This five in one comprised the creation; it was the work of Chudâ (Khuda), Choda from the Sanskrit Svadâtta (self-given, God-given). From the Zend word Chuda, or Choda, we have the words Gott and God. At a later period man’s imagination soon perceived in these abstract signs a concrete form; it turned Cha into the head of a being, Ka into the arms, Ra into the chest, Wa into the lower parts of the body, and A into the feet, and thus the first embryonic, ill-shapen incarnation, or embodiment, of the creative power of nature was formed. This embryo, by degrees, developed into the master-pieces of Greek sculpture.

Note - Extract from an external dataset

Computed values

PET-OMat-S+D3(BJ) (machine-learned potential) predicts that a two-dimensional crystal of InSe in R3m (2 layers) has a cleavage energy E_cl of 0.3 J/m^2. r2SCAN+rVV10 predicts that a two-dimensional crystal of 2H graphite (C) (4 layers) has a cleavage energy E_cl of 0.4 J/m^2. PET-OMat-S+D3(BJ) (machine-learned potential) gives a sheet of HfSSe in P3m1 (4 layers) a cleavage energy E_cl of 0.4 J/m^2.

In Persia, the pure and exalted consciousness of a first, incomprehensible cause leaving its products, the special manifestations of its creative power, free in themselves, was fostered and developed. To the Persians we owe the first clear conception of a God independent of nature. Spirit and matter are not one with them, as with the Indians. With the Persians God is separated from His creation—the universe. God, as the ruling Spirit, acquires subjective reality; man, His creature, whether good or bad, whether poor or rich, whether righteous or unrighteous, whether high or low, is, as His creature, equal and free. Man thus obtained a free position face to face, if we may say so, with the Supreme Being—the Creator. What a totally different mode of thinking to that in China or India! In China man is a mere machine, regulated by stereotyped moral maxims. In India duties and rights depend on the chance of birth; the Brahman is a born priest, whether he has talent or not for his vocation; the Kshattriya, a born soldier, though he may be the greatest coward; the Vaisya, a born merchant or artisan, in spite of his utter incapacity for business; and the S’udra, a born slave, though he may be gifted with greater wisdom than the Brahman, more heroic virtues than the Kshattriya, and more talent for commerce, trade, or art than the Vaisya.
In Persia the Aryans acquired, for the first time, a kind of collective freedom, but not yet an individual consciousness as free agents. The Indian language and Indian metaphysics, in the garb of mythology, were undoubtedly components of Egyptian, Persian, Assyrian, Chaldæan, and Babylonian art, and the forms thus produced, in their turn, became the direct elements out of which Grecian art in its infancy developed itself.
The Persians are direct descendants of the Zend people. Their language is nearly the same as Sanskrit. Out of ten Zend words, seven or eight are Sanskrit.
Persian history may be traced back into time relative; for, when it passes into time absolute, the advanced state of the people in science, especially in astronomy, their social condition, and their architecture and ornamental art, prove that they must have existed in a social bond for thousands of years, in order to develop and to attain that progress which excites our astonishment even after the lapse of more than 6,000 years.
Their history may be divided into the following periods:—
1. The mythic period, from an unknown time down to the foundation of the vast, well-organised, and powerful Persian empire by Kai-Khorus, or Kyrus, in the sixth century B.C.
2. The second period affords reliable accounts of the existence of the empire down to Alexander the Great, from 560 B.C.-330 B.C.
3. The history of the Persians, as members of the Greek-Makedonian empire, ending with the conquest of Persia by the Arabs from 330 B.C.-137 B.C.